UNITED STATES
SECURITIES AND EXCHANGE COMMISSION
Washington, DC 20549
FORM 8-K
Current Report Pursuant to Section 13 or 15(d)
Of the Securities Exchange Act of 1934
Date of Report (Date of earliest event reported): May 13, 2004
ZOMAX INCORPORATED
(Exact name of registrant as specified in its charter)
Minnesota |
(State or Other Jurisdiction of Incorporation) |
| | |
0-28426 | | No. 41-1833089 |
(Commission File Number) | | (IRS Employer Identification No.) |
| | |
5353 Nathan Lane Plymouth, MN 55442 |
(Address of Principal Executive Offices) (Zip Code) |
|
(763) 553-9300 |
(Registrant’s telephone number, including area code) |
|
Not Applicable |
(Former Name or Former Address, if changed since last report |
Item 7. Financial Statements and Exhibits.

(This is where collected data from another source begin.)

Computed values

Calculations on the reaction Ru(tmm)(CO)3 → Ru(tmm)(CO)2* + CO (Ru(tmm)(CO)3 = tricarbonyl(trimethylenemethane)ruthenium) at a full inhibitor layer of butylphosphonic acid (bound by BuPO3H2 + OH* → PC4H10O3* + H2O; 3.4 per nm²) on amorphous TiO2 with 4.1 OH per 100 Å² of surface (1.46 nm² periodic slab, gas held at 10 Pa) with transition-state theory on optB88-vdW//r²SCAN+rVV10 (remark: not checked against measurements; one patch of a glass that a learned potential made; with estimated vibrations) yield a decadic logarithm of the rate coefficient in s⁻¹ for reaction out of the adsorbed state at 250 °C of -9.5.
With r²SCAN-D4//ωB97X-D3(BJ), we obtain for gaseous Al(iPr) (name: isopropylaluminium) (remark: this method's mean absolute error is over its lab check's limit) a first vertical ionization energy of 7.16 eV.
With RPBE//rev-vdW-DF2, we obtain for the reaction Ti(CH3CH(CH3)O)(CH3C(CH3)O)* → Ti(CH3CH(CH3)O)* + CH3C(CH3)O* on N/Ti-terminated TiN(100) an activation barrier relative to the adsorbed reactant of 1.81 eV.
With r²SCAN, we obtain for the oxygen vacancy near the interface between Al2O3 and As-terminated In0.5Ga0.5As(001) (2.8 Å into the amorphous Al2O3 from interface 1, the upper As-terminated (001) face of In0.5Ga0.5As against Al2O3, at a site bonded to 3 Al, Fermi level at the VBM of In0.5Ga0.5As, against O2 molecules) (remark: one site in one model; not checked against measurements) a ΔEf, charge state 0 of 6.61 eV.
With HSE, we obtain for the Mn interstitial (Mn(i)) in wurtzite GaN (P6_3mc, no. 186) (minimum-energy geometry along the jump path) (remark: a rival form or path lies close; the supercell may bias an open shell's anisotropy; not checked against measurements) an algebraically smallest eigenvalue of Pij, the elastic dipole tensor, in the +2 charge state with EF at the valence-band edge (positive if the crystal expands) of 12.9 eV, a P2 (principal elastic dipole components ordered P1 ≤ P2 ≤ P3, positive = expansive), q = +2, EF = E_VBM of 20.1 eV and a most positive principal value of the elastic dipole tensor for charge state +2, Fermi level pinned at the VBM (positive for an expansive defect) of 20.1 eV.
With ωB97M-V//ωB97X-D3(BJ), we obtain for the gas-phase ligand exchange Cu(Me-amd) + AlCl3 → CuCl + Al(Me-amd)Cl2 (Me-amd: N,N'-dimethylacetamidinate) (remark: not checked against measurements) a TS enthalpy at 298 K relative to separated reactants (singlet pathway, step 2 of 2) of -229.5 kJ/mol.
With HSE, we obtain for the In vacancy (V(In)) in ZnGaInO4 (P2/m, no. 10) (ordered cation arrangement, most stable geometry at each charge q) (remark: a doubtful state; the supercell may bias an open shell's anisotropy; not checked against measurements) a change in defect formation energy at -1.5% volumetric strain under hydrostatic deformation, charge state 0 of 112 meV, a change in defect formation energy at +1.5% volumetric strain under hydrostatic deformation, charge state 0 of -143 meV, an E_form(ε_biax = -2%) − E_form(ε_biax = 0), (001) plane, q = 0 of -268 meV, an E_form(ε_biax = +2%) − E_form(ε_biax = 0), (001) plane, q = 0 of 41 meV, a ΔEf (q = 0) at -1% strain under uniaxial stress along [100] of -34 meV and a ΔEf (q = 0) at +1% strain under uniaxial stress along [100] of 20 meV.
With DD-RSH-CAM, we obtain for interstitial Ti in ferroelectric LiTaO3 (R3c) (remark: a lower state may be missing; the guest may have taken a host atom's site; this method missed its lab check on levels) a 0–0 transition energy for hole capture starting from charge state +3 of 4.16 eV, a reorganization energy for hole capture by the q = +3 defect of 1.35 eV, a mean phonon energy of the q → q + 1 hole-capture transition with q = +3 of 76 meV, a HR factor S, lower limit (h⁺ capture, charge state +3) of 17.8, a classical barrier ΔEb for non-radiative hole capture in the +3 charge state of 1.46 eV and an emission maximum assuming radiative hole capture by a center of charge +3 of 2.81 eV.
With rev-vdW-DF2, we obtain for an ordered monolayer of the amine C10H6F17N (R-NH2 → RNH2*, R = 1H,1H,2H,2H-perfluorodecyl) on bare α-Al2O3(0001) (2.04 molecules per nm², 2 per cell) (remark: not checked against measurements) a grafting energy per molecule from the vapour onto the ungrafted surface (favourable when negative) of -2.58 eV and an area-normalized reaction energy with respect to the uncoated substrate and the vapor (negative values favorable) of -5.3 eV/nm².
With GGA-PBEsol, we obtain for the band of the N-H stretch of hydrogen-bonded NH2 bonded to two Si (the higher in wavenumber of 2 such; one mode per cell) at the reacting site before the step N-MoF5* + N2H4 → N-MoF4(NHNH2)* + HF (earlier: MoF6 binds at N-H and loses F as HF; one surface proton had also moved) on β-Si3N4(0001) functionalized with NH2 at 6.0/nm² and NH at 6.0/nm² (cell covering 1.5 square nanometres) (remark: such values missed their lab check in r2SCAN+rVV10) a harmonic wavenumber of 2745 cm-1.
With PBEsol ΔSCF on r²SCAN+rVV10 geometries, we obtain for an N atom (in C6H16NSi; bonded to 2 C and Si; accepting an H bond from O) of reacted SiH3(NiPr2) (split into C6H16NSi (on O) and H (on Si)) on a-SiO2 functionalized with OH at 4.1 groups/nm² (surface coverage 0.69 nm⁻²) (remark: not checked against measurements; one small patch, and a learned potential made the glass; the surface is metastable, as it has a lower form; other products may be lower) a N 1s core-level shift (CLS) referenced to N coordinated by 2 C and Si in gas-phase SiH3(NiPr2) of 0.63 eV.
With rev-vdW-DF2, we obtain for the reaction AlH(N(CH3)2)* → AlH* + N(CH3)2* on Al/Ni-terminated NiAl(110) a transition-state Al–N bond length for the bond being broken of 2.89 Å, a ν_imag of the transition state (magnitude, slab frozen) of 124 cm-1, a Q_ads^TS (Bader, net) of 0.14 e and a zero-point energy correction to the forward activation energy of -0.04 eV.
With DFT-LDA, we obtain for monoclinic (P21/c) Hf0.5Zr0.5O2 with Si on 6.25% of the cation sites and uncompensated vacancies on 3.12% of the O sites (stress-free, one quasi-random Hf15Zr15Si2O62 cell) (remark: not checked against measurements) a minimum pseudocubic lattice parameter of 5.061 Å, a length of the middle pseudocubic axis of 5.080 Å and a pseudocubic long-axis length of 5.265 Å.
Calculations on the N–vacancy complex (N(As)–V(Ga)) in ZB GaAs (charge -2, spin 1/2, about C1 symmetry, nucleus: Ga with 4 As at 2.47 to 2.50 Å, 5.77 Å from the atom with the most spin) with HSE yield a ∫(ρ↑ − ρ↓) dV over the atom's Voronoi cell of 0.037 electrons, an atomic s spin population ρs (PAW sphere) of 0.003 electrons, a local p-channel spin population (PAW-sphere projection) of 0.023 electrons and a d contribution to the site's PAW-sphere spin magnetisation of 0.005 electrons.
With LDA on r²SCAN geometries, we obtain for the deformation-type intrinsic stacking fault (I2) on (0001) in InN (P6_3mc, no. 186) (2% biaxial compressive strain in the plane) (remark: not checked against measurements) a planar fault energy of 53.8 mJ/m².
With HSE06 on r²SCAN+rVV10 geometries, we obtain for α-PbO2-structured TiO2 with 2 Er replacing Ti and 1 vacant O site for every 16 formula units (lowest-energy configuration found, zero stress) (remark: the same calculation in r2SCAN+rVV10 missed its lab check; the rutile cell can't hold a distortion that may lower it; the α-PbO2-type cell is partly reconstructed; these methods wrongly put other TiO2 phases below rutile; the α-PbO2-type cell's phonons weren't tested) a total energy with respect to the rutile phase of -21.1 meV per formula unit.
Calculations on H_i in a-In-Zn-O (In:Zn = 1:2) with HSE06 (relaxed in HSE06) (remark: a learned potential made the glass; not checked against measurements; in r2SCAN it would probably ionise first at some sites; a larger cell would probably lower r2SCAN's barrier at some sites) yield a SD over sites of the lowest one-hop barrier, H moving among the metal atoms, q = -1 of 0.36 eV.
Calculations on ZB Al0.67Sc0.33N:Mg,O (4.17% of cations replaced by Mg, 4.17% of anions by O) (zero external stress, random alloy modelled by one Al30Sc16Mg2N46O2 SQS) with HSE06 on r²SCAN+rVV10 geometries (remark: not checked against measurements) yield a VBM position with the wurtzite VBM as zero, anion-aligned of -0.17 eV and an E_CBM − E_CBM(wurtzite), aligned at the anions of -0.70 eV.
Calculations on vanadium incorporated on the Al sublattice in wurtzite AlN (N_defect = 1e20 cm^-3, charge state +2, free-carrier scattering omitted) with HSE06 (partly with r²SCAN force constants) + T-matrix and Boltzmann transport (remark: the same calculation in r2SCAN missed its lab check on dopants that give free carriers; the defect's scattering is probably a little low) yield an average phonon-defect scattering rate at 2 THz of 0.26 ns⁻¹, an average phonon-defect scattering rate at 3 THz of 1.4 ns⁻¹, an average phonon-defect scattering rate at 4 THz of 4.9 ns⁻¹, an average phonon-defect scattering rate at 6 THz of 39 ns⁻¹, an average phonon-defect scattering rate at 8 THz of 70 ns⁻¹ and an average phonon-defect scattering rate at 12 THz of 120 ns⁻¹.
With rev-vdW-DF2, we obtain for Ir(EtCp)(CO)2 adsorbed on Ir(111) (remark: this method missed its lab check on binding energies) an adsorption Gibbs free energy ΔG_ads(T, p) at T = 200 °C and p = 10 Pa, harmonic approximation of -2.16 eV, an adsorption Gibbs free energy ΔG_ads(T, p) at T = 300 °C and p = 10 Pa, harmonic approximation of -1.84 eV and an adsorption Gibbs free energy ΔG_ads(T, p) at T = 400 °C and p = 10 Pa, harmonic approximation of -1.53 eV.
With ωB97M-V//ωB97X-D3(BJ), we obtain for the gas-phase dissociation HfCpF⁻ → HfCp + F⁻ (remark: not checked against measurements) a fragmentation energy at 0 K of 4.12 eV.
With harmonic transition-state theory on rev-vdW-DF2, we obtain for the reaction HCl* + O* → OH* + Cl* on Si-terminated tetragonal WSi2(112) (remark: this method missed its lab check on barriers; the surface itself rearranges; a lower minimum lies just before the saddle) a log₁₀(k1/s⁻¹), forward step, per site with θ = 1 for each adsorbed reactant, T = 200 °C of 12.4, a log₁₀(k1/s⁻¹), forward step, per site with θ = 1 for each adsorbed reactant, T = 300 °C of 12.2 and a log₁₀(k1/s⁻¹), forward step, per site with θ = 1 for each adsorbed reactant, T = 400 °C of 12.1.
With ωB97M-V without VV10//ωB97X-D3(BJ), we obtain for gaseous Mo(OAc)2 (name: bis(acetato)molybdenum) a dipole moment μ of 0.00 D.
With PBEsol + Landauer transport, we obtain for the hydrogen-containing Σ = 5 (001) twist boundary in face-centred cubic Cu (interstitial solute, N/A = 3.13 nm⁻²) (remark: the same calculation in r2SCAN missed its lab check on pure metals' clean boundaries; may not be converged) a solute contribution to the specific grain boundary resistance of 0.059 fΩ m², a Sharvin-corrected specific resistance of 0.219 fΩ m², a mean electron reflectivity of 19.5 % and a conductance per area from the Landauer formula of 0.8930 ×10¹⁵ S/m².
With PBE0-D3(BJ)//ωB97X-D3(BJ), we obtain for the gas-phase ion-pair dissociation e⁻ + La(SiH3)Cl2 → La(SiH3)Cl⁺ + Cl⁻ + e⁻ (remark: not checked against measurements) a thermodynamic threshold energy at 0 K of 7.49 eV.
With HSE06-D3(BJ)//r²SCAN+rVV10, we obtain for the reaction B2H6(g) → BH3* + BH3(g) (dissociative adsorption) at the two atoms of one dimer (bare Si and bare Si) on Si(001)-(2×1) with all other surface sites capped by Cl (cell cross-section 2.36 nm² parallel to the surface) (remark: not checked against measurements) an E_ads before reaction (negative = bound) of -0.53 eV and an overall reaction energy, from separated reactants to separated products of -0.10 eV.
Calculations on CsCl-type MgLa (r2SCAN-optimized geometry) with GGA-PBEsol yield an areal ballistic conductance for transport normal to the (001) plane of 0.426 ×10¹⁵ S/m², an areal ballistic conductance for transport normal to the (110) plane of 0.487 ×10¹⁵ S/m² and an areal ballistic conductance for transport normal to the (111) plane of 0.500 ×10¹⁵ S/m².
With a collision-limit estimate on PBE0-D3(BJ), we obtain for the gas-phase reaction YCl2(NHtBu) → YCl2 + NHtBu (remark: not checked against measurements) a maximum possible log10 k∞ at 200 °C, k∞ in s⁻¹ of -23.2, a maximum possible log10 k∞ at 300 °C, k∞ in s⁻¹ of -15.7 and a maximum possible log10 k∞ at 400 °C, k∞ in s⁻¹ of -10.5.
Calculations on Pt(i) diffusion in β-Ga2O3 (path: the lowest for long-range travel along one line, charge +2) with r²SCAN (remark: a rival form or path lies close; not checked against measurements) yield a lowest principal value of the migration dipole tensor, P_saddle − ⟨P_ground⟩ with the ground state averaged over its orientations (positive when it dilates the lattice) of -8.4 eV, a middle eigenvalue of ΔP = P_saddle − ⟨P_ground state⟩, with ⟨ ⟩ the average over orientations (positive for lattice expansion) of 2.9 eV and a largest principal value of the saddle-point elastic dipole tensor relative to the orientationally averaged ground-state dipole tensor (positive for lattice expansion) of 8.1 eV.
Calculations on the reaction CHCOH* → CCOH* + H* on Rh(211) with RPBE//rev-vdW-DF2 yield an activation barrier relative to the adsorbed reactant of 0.29 eV and a TS energy vs. gas-phase reactant of -2.45 eV.
Calculations on an O atom (bonded to 4 In at 2.14 to 2.31 Å) in amorphous In-Ga oxide (In:Ga = 3:1) (defect-free, quenched sample 3) with HSE06 on r²SCAN geometries (remark: such values missed their lab check; a learned potential made the glass) yield an oxygen-17 quadrupolar coupling C_Q of 2.34 MHz.
Calculations on a 5-layer stack of InSe in AbbA CaaC AbbA CaaC AbbA stacking (anion positions in capital letters, lowest atomic plane first) with optB86b-vdW (remark: not checked against measurements) yield a lattice constant a (taken from the isolated layer and kept fixed) of 4.022 Å, a binding energy per pair of adjacent layers of 18.83 meV/Å^2, a dipole potential step (upper vacuum relative to lower vacuum) of 0.0 mV and an out-of-plane dipole moment per unit area P_2D (positive upward) of 0.000 pC/m.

(a) Financial statements: None.
(b) Pro forma financial information: None.
(c) Exhibits: None.
Item 9. Regulation FD Disclosure.
On May 13, 2004, Zomax Incorporated sold an aggregate of 1,700,000 shares of Intraware, Inc. Common Stock for $2,890,000 to ten purchasers in a private transaction. After the sale, Zomax holds 3,097,561 shares of Intraware Common Stock, which is 5.2% of Intraware’s current outstanding Common Stock.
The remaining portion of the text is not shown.